**Exercise directions**
According to the interview with George Saunders, whose quote does he keep among his ritual objects?

**Source text**
George Saunders Has a New Mantra
Anyone who loves George Saunders’s writing can tell you about his wicked imagination: luminous, dark, wholly original, and quite frequently supernatural. Saunders is, after all, the man who gave us Lincoln in the Bardo, about a grieving president and the chorus of ghosts he meets in the graveyard; “Escape From Spiderhead,” a Huxley-esque vision of criminal justice and personal responsibility; and “Fox 8,” about a fox who begins to understand human language by eavesdropping on people’s bedtime stories.
The twin currents that run through these and all of his works, including his newest novel, Vigil, about a spirit tending to a dying oil executive, is large-heartedness paired with unsparing wit. Saunders is funny. Hilarious even. (See also: his short story “The Moron Factory,” published in this magazine last year.) I recently spoke with him about how his ideas come to him, karma, and fiction as a source of truth. Our conversation has been lightly edited and condensed for clarity.
Adrienne LaFrance: Set the scene for me: Where are you doing your writing? What tools are around you? What do you see on your desk as you write?
George Saunders: Honestly, it doesn’t matter that much to me. I have a really low threshold for vibe. Just whatever. There’s something that happens, I think neurologically, where I’m just like, Okay, this is serious now. I can be on a bus or on a plane, and it’s just like some walls go up where I’m like, Okay, we’re not going outside of this sacred space. I do think of it as sacred. But you could probably say a little more honestly that it’s just where it has to happen, this space where I made my bread and butter.
So it doesn’t really matter. But I do have these little ritual objects. Like I have a quote from Ed Ruscha: Every artist wants to make a picture that will open the gates to heaven. And then there’s a picture that our daughter took of a restaurant in New York that had—I think the restaurant was called America—and it had an inverted American flag [where the stars and stripes have switched spots]. That excites me a little bit, like, Oh yeah, that’s what I’m trying to do.
LaFrance: You’ve said before that sometimes a line of prose will come to you almost in a dream. Do you actually wake up with a sentence or character that has come to you fully formed, or does it flow to you in pieces as you’re walking around?
Saunders: This is a really good writer-talking-to-another-writer question. It’s the interview I would conduct, too! The truth is, it comes so many different ways. And I think the skill that I’ve developed over the years is that, no matter how it comes, I can vet it pretty quickly. Like, I can feel something in the quality of the idea—if it’s a bullshit idea, or one of the ideas that you think about writing but probably should never touch. And then there’s another feeling like, Yeah, maybe. Come back tomorrow. And if it comes back a few times, then I start to take it seriously. Sometimes a little fragment will appear within the wrong story and I’ll move it out. But for me, there is something about the low-intention feeling, where I’m not looking for a story, I’m not hoping to find a way to embed a theme or something. I’m just pretty much an idiot walking through the woods and something goes, Hey, I am delightful!

**Data supplied**
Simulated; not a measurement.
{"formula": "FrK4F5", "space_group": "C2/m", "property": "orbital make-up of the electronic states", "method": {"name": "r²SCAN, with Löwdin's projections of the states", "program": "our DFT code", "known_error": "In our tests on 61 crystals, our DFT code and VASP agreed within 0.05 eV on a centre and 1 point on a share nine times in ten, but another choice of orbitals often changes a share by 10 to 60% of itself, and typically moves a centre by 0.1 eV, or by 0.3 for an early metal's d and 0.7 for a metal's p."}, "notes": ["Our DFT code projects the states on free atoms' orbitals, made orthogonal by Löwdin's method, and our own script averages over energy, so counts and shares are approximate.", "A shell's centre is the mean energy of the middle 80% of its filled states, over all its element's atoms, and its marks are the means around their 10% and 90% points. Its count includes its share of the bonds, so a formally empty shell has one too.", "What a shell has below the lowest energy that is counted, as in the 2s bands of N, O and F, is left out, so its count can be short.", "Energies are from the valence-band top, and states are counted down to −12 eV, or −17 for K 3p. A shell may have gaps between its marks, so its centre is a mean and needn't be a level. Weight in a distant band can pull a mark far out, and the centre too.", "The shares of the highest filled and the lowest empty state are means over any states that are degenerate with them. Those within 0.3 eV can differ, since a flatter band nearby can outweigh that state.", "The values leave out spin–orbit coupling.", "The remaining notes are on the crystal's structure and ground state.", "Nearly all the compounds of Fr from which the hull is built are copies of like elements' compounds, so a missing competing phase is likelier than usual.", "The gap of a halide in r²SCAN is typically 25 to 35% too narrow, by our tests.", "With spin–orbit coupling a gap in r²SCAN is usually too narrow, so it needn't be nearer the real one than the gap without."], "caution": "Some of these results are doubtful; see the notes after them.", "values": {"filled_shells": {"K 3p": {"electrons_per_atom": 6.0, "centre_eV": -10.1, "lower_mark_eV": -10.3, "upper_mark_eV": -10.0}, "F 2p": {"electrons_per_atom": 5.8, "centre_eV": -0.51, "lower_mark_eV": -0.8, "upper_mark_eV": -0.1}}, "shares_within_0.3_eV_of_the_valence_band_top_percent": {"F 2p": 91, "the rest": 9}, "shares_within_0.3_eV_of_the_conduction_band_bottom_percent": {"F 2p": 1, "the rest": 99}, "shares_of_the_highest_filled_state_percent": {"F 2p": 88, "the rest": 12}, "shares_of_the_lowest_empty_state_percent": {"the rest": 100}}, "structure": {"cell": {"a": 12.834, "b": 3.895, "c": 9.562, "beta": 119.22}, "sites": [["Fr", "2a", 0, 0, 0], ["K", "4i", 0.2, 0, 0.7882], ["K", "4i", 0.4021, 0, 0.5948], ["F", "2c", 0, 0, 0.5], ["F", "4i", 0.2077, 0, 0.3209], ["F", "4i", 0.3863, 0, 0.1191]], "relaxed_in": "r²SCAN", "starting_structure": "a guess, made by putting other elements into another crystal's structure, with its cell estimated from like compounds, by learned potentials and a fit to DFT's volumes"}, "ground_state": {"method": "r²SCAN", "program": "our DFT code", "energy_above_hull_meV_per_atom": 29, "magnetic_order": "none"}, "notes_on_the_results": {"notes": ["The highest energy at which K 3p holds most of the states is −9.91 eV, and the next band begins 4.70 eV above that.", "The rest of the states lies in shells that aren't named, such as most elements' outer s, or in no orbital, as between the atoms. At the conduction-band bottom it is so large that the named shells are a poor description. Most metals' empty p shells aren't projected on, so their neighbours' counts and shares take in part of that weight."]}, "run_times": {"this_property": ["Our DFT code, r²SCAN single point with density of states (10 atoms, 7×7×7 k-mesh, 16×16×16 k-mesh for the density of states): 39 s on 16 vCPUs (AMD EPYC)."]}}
==
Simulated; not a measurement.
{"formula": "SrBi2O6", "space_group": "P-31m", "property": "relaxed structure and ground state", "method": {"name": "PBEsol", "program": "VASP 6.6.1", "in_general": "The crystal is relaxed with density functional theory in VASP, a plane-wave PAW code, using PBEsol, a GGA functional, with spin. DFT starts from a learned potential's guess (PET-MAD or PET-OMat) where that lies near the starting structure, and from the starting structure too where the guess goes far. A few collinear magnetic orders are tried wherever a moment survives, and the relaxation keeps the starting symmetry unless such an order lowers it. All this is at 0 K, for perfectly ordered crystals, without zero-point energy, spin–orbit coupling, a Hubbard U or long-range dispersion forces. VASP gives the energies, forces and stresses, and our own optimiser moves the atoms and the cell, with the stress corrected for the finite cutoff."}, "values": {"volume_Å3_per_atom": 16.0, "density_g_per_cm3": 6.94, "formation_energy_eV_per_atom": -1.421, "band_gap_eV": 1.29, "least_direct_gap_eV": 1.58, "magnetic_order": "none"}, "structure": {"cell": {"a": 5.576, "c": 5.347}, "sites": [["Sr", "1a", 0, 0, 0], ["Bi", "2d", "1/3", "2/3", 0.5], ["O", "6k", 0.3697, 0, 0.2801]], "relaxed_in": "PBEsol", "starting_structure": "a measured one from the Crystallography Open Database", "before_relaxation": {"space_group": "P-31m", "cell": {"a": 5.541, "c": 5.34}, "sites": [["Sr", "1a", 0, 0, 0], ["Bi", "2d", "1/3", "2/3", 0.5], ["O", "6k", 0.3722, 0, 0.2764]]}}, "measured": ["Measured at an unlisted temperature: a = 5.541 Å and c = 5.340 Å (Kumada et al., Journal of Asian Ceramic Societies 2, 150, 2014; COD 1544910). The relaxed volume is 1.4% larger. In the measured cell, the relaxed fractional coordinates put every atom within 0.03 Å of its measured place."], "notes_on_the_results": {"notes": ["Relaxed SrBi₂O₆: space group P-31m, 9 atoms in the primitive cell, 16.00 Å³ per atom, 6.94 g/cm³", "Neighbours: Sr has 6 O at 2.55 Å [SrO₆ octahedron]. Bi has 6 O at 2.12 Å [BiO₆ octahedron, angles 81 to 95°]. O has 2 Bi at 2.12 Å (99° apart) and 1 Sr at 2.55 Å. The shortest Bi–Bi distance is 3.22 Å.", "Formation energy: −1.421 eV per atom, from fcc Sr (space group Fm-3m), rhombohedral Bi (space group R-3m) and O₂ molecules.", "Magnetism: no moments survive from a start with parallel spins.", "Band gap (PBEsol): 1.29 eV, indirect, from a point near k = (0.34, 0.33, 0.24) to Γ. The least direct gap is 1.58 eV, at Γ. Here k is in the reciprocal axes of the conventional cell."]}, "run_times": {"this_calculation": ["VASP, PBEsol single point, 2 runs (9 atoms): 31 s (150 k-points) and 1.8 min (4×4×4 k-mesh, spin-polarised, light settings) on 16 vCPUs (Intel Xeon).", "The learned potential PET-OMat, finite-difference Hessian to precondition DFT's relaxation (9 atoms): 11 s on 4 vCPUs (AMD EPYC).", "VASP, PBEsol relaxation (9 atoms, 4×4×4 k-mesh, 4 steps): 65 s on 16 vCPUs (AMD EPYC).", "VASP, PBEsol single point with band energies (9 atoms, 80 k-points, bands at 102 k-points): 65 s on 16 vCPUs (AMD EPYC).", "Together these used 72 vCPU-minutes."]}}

**Task response**
He keeps a quote from Ed Ruscha.